» **Instructions for the task**: Include only the line with "Ta -2.892 -7.832 1.396" and the lines after it, each reproduced exactly as it stands in the entries below.

(Beginning of Data shown)

Relaxed structures: Ta2O5

In Ta2O5, one O atom in 20 (site 1 of 3) was replaced by N or F. All runs used one cell of 28 atoms, in which the atoms and the lattice relaxed.

Ta2O5 (P2/m), relaxed in PBE (VASP):
{"group": "P2/m", "cell": {"a": 3.871, "b": 3.891, "c": 6.853, "beta": 106.4}, "sites": [["O", "1c", 0, 0, 0.5], ["O", "2m", 0.3149, 0, 0.1299], ["O", "2n", 0.1485, 0.5, 0.7969], ["Ta", "2m", 0.1457, 0, 0.7913]]}

N substituting for O (site 1 of 3) in Ta2O5 (P2/m), 1 in 20, spin-polarized, relaxed in PBE (VASP):
28
Lattice="0 -7.7873 0 2.1173 3.8936 6.598 -7.7437 -3.8936 -0.0924" pbc="T T T"
O -4.846 -7.787 0.825
O -0.983 -7.777 0.815
O -4.846 -3.894 0.825
O -0.983 -3.904 0.815
O -6.781 -9.734 1.267
Ta -6.806 -7.788 1.295
O -6.785 -5.84 1.285
O -2.91 -5.84 1.306
Ta -6.806 -3.893 1.295
O -2.903 -1.947 1.316
Ta -2.921 -7.788 1.351
Ta -2.921 -3.893 1.351
O -2.869 -7.783 3.266
O -2.869 -3.898 3.266
O 0.833 -3.899 3.3
O 0.833 0.006 3.3
N 1.46 1.947 5.111
O -2.657 -5.84 5.212
Ta -2.742 -3.892 5.177
Ta 1.126 -3.871 5.201
O -2.624 -1.947 5.204
O 1.398 -1.947 5.16
Ta -2.742 -0.001 5.177
Ta 1.126 -0.023 5.201
O -4.633 -3.874 5.701
O -0.772 -3.905 5.722
O -4.633 -0.019 5.701
O -0.772 0.011 5.722

F substituting for O (site 1 of 3) in Ta2O5 (P2/m), 1 in 20, relaxed in PBE (VASP):
28
Lattice="0 -7.8312 0 1.984 3.9156 6.5518 -7.7308 -3.9156 0.06" pbc="T T T"
O -0.957 -7.834 0.838
O -0.957 -3.913 0.838
O -4.828 -7.827 0.882
O -4.828 -3.92 0.882
O -2.873 -5.873 1.335
O -6.766 -9.789 1.38
Ta -6.748 -7.834 1.438
Ta -2.892 -7.832 1.396
Ta -6.748 -3.913 1.438
Ta -2.892 -3.915 1.396
O -2.882 -1.958 1.357
O -6.765 -5.873 1.47
O -2.881 -7.823 3.301
O 1.002 -3.979 3.31
O -2.881 -3.924 3.301
O 1.002 0.063 3.31
Ta -2.861 -3.915 5.217
Ta 1.009 -3.831 5.204
O -2.834 -1.958 5.239
O 1.017 -1.958 5.175
Ta 1.009 -0.085 5.204
Ta -2.861 0 5.217
O -2.889 -5.873 5.252
F 1.001 1.958 5.276
O -4.805 -3.875 5.738
O -0.904 -3.943 5.69
O -4.805 -0.041 5.738
O -0.904 0.027 5.69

(End of Data shown)

» **Task response**:
Ta -2.892 -7.832 1.396
Ta -6.748 -3.913 1.438
Ta -2.892 -3.915 1.396
O -2.882 -1.958 1.357
O -6.765 -5.873 1.47
O -2.881 -7.823 3.301
O 1.002 -3.979 3.31
O -2.881 -3.924 3.301
O 1.002 0.063 3.31
Ta -2.861 -3.915 5.217
Ta 1.009 -3.831 5.204
O -2.834 -1.958 5.239
O 1.017 -1.958 5.175
Ta 1.009 -0.085 5.204
Ta -2.861 0 5.217
O -2.889 -5.873 5.252
F 1.001 1.958 5.276
O -4.805 -3.875 5.738
O -0.904 -3.943 5.69
O -4.805 -0.041 5.738
O -0.904 0.027 5.69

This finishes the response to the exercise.